● **WHAT NEEDS TO BE DONE**
According to the article about flying to an environmental journalism conference, what kind of car came to pick up the writer outside the hotel?

● **SOURCE DOCUMENT**

Flight Plight: Why I Chose to Fly to an Environmental Journalism Conference
By John R. Platt
It's a cold Wednesday morning, and I'm standing in the dark outside a hotel waiting for my rideshare vehicle to arrive.
My phone chirps to let me know that an unusual car is about to pull up: a Tesla. The driver greets me, and I eagerly climb in the back seat — after I figure out how to open the door (the recessed, aerodynamic handles are just as novel to me as the rest of the car).
It's my first time riding in one of these all-electric luxury vehicles, and it's the first low-emissions leg of this week's travel for the Society of Environmental Journalists conference. As we silently pull away from the curb, I feel energized by the opportunity.
The day before had worn me out. Getting to Fort Collins from Portland, Oregon, isn't hard, but it's not exactly easy, either. First there was a cab from home to the airport (my wife had our only car that morning), followed by the flight itself. After that came a bus ride from Denver to Fort Collins that only got me to the outskirts of town. From there I hopped onto a smaller shuttle to my hotel.
The trip took most of the day. By the time I finally arrived at my hotel in early evening, I was tired, hungry, and feeling kind of anxious about all the greenhouse gas emissions produced during each leg of my trip.
I've been avoiding journeys like this because — like a lot of my friends and colleagues — I worry about their impact. Planes generate at least 2.5 percent of global emissions, according to Project Drawdown, and while there are much bigger contributors to climate change, air travel still represents a significant amount of risk to the planet, one that grows every year as the number of people flying increases.
I take that seriously. As an environmental journalist who writes about these issues all the time, I try to lead as low-impact a lifestyle as possible. I don't commute, we rarely eat out, we don't have kids, and we live fairly minimally. I even made the tough decision earlier this year to skip a vacation to see mountain gorillas in Africa because I couldn't justify the carbon emissions.

● **GIVEN INFORMATION**
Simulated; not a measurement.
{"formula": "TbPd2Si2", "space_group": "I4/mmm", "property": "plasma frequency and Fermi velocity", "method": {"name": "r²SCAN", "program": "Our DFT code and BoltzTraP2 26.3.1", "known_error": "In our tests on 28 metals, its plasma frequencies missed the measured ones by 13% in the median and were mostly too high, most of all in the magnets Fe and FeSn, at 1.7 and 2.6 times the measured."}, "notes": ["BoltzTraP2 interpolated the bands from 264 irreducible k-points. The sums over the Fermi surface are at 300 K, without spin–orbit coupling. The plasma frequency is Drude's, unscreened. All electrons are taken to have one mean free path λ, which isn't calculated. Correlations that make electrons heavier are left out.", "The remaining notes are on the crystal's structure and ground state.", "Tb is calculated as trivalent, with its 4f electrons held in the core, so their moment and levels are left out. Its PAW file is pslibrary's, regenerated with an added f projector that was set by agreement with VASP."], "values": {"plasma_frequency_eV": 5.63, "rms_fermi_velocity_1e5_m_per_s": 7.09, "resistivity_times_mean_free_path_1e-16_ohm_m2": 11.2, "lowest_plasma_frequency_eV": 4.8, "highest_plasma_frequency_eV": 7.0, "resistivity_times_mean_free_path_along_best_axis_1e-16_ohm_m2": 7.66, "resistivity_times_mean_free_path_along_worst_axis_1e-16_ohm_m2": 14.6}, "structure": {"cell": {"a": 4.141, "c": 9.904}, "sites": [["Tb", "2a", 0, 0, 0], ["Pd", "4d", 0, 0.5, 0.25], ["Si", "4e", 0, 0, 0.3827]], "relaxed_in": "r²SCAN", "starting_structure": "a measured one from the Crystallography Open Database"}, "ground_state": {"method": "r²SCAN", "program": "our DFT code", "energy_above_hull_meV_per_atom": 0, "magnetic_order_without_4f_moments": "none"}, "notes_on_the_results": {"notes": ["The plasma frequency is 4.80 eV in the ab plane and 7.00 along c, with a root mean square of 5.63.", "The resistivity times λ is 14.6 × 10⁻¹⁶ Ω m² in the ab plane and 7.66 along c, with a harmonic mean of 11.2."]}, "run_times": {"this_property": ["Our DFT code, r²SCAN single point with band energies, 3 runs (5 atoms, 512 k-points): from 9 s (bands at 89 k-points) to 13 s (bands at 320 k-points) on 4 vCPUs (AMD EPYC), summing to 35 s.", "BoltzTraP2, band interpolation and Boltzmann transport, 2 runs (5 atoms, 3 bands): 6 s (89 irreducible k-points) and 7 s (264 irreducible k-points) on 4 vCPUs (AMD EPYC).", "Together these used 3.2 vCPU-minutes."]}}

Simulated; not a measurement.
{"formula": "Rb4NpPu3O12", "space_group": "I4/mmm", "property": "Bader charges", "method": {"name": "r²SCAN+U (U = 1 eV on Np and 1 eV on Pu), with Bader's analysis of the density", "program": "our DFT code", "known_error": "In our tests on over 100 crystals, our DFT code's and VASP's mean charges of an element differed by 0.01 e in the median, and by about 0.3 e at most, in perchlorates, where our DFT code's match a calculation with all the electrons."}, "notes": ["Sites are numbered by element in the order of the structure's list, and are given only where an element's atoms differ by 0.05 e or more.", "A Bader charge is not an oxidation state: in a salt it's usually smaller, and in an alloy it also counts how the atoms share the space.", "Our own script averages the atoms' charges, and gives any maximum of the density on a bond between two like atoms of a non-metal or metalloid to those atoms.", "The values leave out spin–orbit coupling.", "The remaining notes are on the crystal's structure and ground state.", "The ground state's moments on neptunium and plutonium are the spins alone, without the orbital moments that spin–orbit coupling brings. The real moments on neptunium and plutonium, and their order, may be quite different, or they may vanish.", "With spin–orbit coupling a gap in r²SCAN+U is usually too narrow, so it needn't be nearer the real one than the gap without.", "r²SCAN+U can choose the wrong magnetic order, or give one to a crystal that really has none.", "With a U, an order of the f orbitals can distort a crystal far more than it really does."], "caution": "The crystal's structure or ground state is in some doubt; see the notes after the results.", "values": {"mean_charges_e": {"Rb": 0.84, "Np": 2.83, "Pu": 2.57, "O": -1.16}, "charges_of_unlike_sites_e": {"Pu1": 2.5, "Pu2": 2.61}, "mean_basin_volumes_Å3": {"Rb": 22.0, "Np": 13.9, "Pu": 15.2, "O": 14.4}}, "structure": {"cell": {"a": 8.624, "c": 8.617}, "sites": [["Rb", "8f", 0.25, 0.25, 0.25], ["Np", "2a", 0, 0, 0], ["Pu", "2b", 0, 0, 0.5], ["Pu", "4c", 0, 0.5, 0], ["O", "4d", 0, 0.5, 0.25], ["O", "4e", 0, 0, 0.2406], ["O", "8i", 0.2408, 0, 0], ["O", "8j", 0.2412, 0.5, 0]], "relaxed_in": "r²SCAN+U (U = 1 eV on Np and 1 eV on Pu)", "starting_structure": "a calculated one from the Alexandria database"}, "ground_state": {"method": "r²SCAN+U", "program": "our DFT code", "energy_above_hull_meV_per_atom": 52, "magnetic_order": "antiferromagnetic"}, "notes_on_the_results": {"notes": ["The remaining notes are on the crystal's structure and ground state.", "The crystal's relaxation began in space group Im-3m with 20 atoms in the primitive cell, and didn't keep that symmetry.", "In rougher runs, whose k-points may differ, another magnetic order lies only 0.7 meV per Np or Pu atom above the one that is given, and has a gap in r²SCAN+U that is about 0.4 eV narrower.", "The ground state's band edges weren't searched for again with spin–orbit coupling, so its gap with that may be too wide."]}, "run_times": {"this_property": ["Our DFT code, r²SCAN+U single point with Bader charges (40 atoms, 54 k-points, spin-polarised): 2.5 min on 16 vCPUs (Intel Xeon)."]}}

* * *

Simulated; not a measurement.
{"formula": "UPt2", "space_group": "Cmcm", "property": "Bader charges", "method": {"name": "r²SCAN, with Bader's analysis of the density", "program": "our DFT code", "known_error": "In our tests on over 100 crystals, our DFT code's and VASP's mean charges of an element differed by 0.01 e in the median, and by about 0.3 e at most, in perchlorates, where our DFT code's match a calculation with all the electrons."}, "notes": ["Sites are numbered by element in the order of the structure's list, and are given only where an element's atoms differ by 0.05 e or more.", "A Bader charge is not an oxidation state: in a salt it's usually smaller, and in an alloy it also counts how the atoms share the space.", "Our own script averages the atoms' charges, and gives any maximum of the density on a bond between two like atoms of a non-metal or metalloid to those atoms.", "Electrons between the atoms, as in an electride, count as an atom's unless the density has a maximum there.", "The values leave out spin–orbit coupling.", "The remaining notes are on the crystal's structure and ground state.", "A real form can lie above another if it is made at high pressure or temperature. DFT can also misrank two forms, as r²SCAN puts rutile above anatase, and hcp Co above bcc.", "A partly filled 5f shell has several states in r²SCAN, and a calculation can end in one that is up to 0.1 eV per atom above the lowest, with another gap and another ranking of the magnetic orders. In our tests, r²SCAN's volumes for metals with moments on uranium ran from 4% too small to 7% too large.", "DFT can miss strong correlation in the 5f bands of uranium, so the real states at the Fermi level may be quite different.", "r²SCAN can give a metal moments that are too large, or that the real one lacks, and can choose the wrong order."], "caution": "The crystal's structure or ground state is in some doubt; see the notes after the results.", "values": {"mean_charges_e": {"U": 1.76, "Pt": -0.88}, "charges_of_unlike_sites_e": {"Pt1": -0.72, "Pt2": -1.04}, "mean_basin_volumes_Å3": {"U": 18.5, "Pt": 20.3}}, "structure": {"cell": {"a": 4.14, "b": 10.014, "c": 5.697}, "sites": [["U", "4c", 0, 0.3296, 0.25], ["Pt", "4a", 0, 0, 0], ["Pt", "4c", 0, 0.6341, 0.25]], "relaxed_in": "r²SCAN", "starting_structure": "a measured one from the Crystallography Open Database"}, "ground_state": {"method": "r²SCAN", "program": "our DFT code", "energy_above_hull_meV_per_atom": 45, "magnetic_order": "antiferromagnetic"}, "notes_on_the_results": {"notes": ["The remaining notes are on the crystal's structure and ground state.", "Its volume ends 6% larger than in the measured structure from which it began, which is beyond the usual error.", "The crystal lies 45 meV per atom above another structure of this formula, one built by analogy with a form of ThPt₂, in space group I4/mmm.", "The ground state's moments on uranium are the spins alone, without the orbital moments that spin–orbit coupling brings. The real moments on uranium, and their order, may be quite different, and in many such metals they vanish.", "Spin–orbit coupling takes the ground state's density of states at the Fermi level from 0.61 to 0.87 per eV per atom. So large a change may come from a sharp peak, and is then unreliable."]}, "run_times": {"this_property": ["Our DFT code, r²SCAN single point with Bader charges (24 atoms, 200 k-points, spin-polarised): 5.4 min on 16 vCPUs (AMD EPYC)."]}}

● **RESULT**
A Tesla.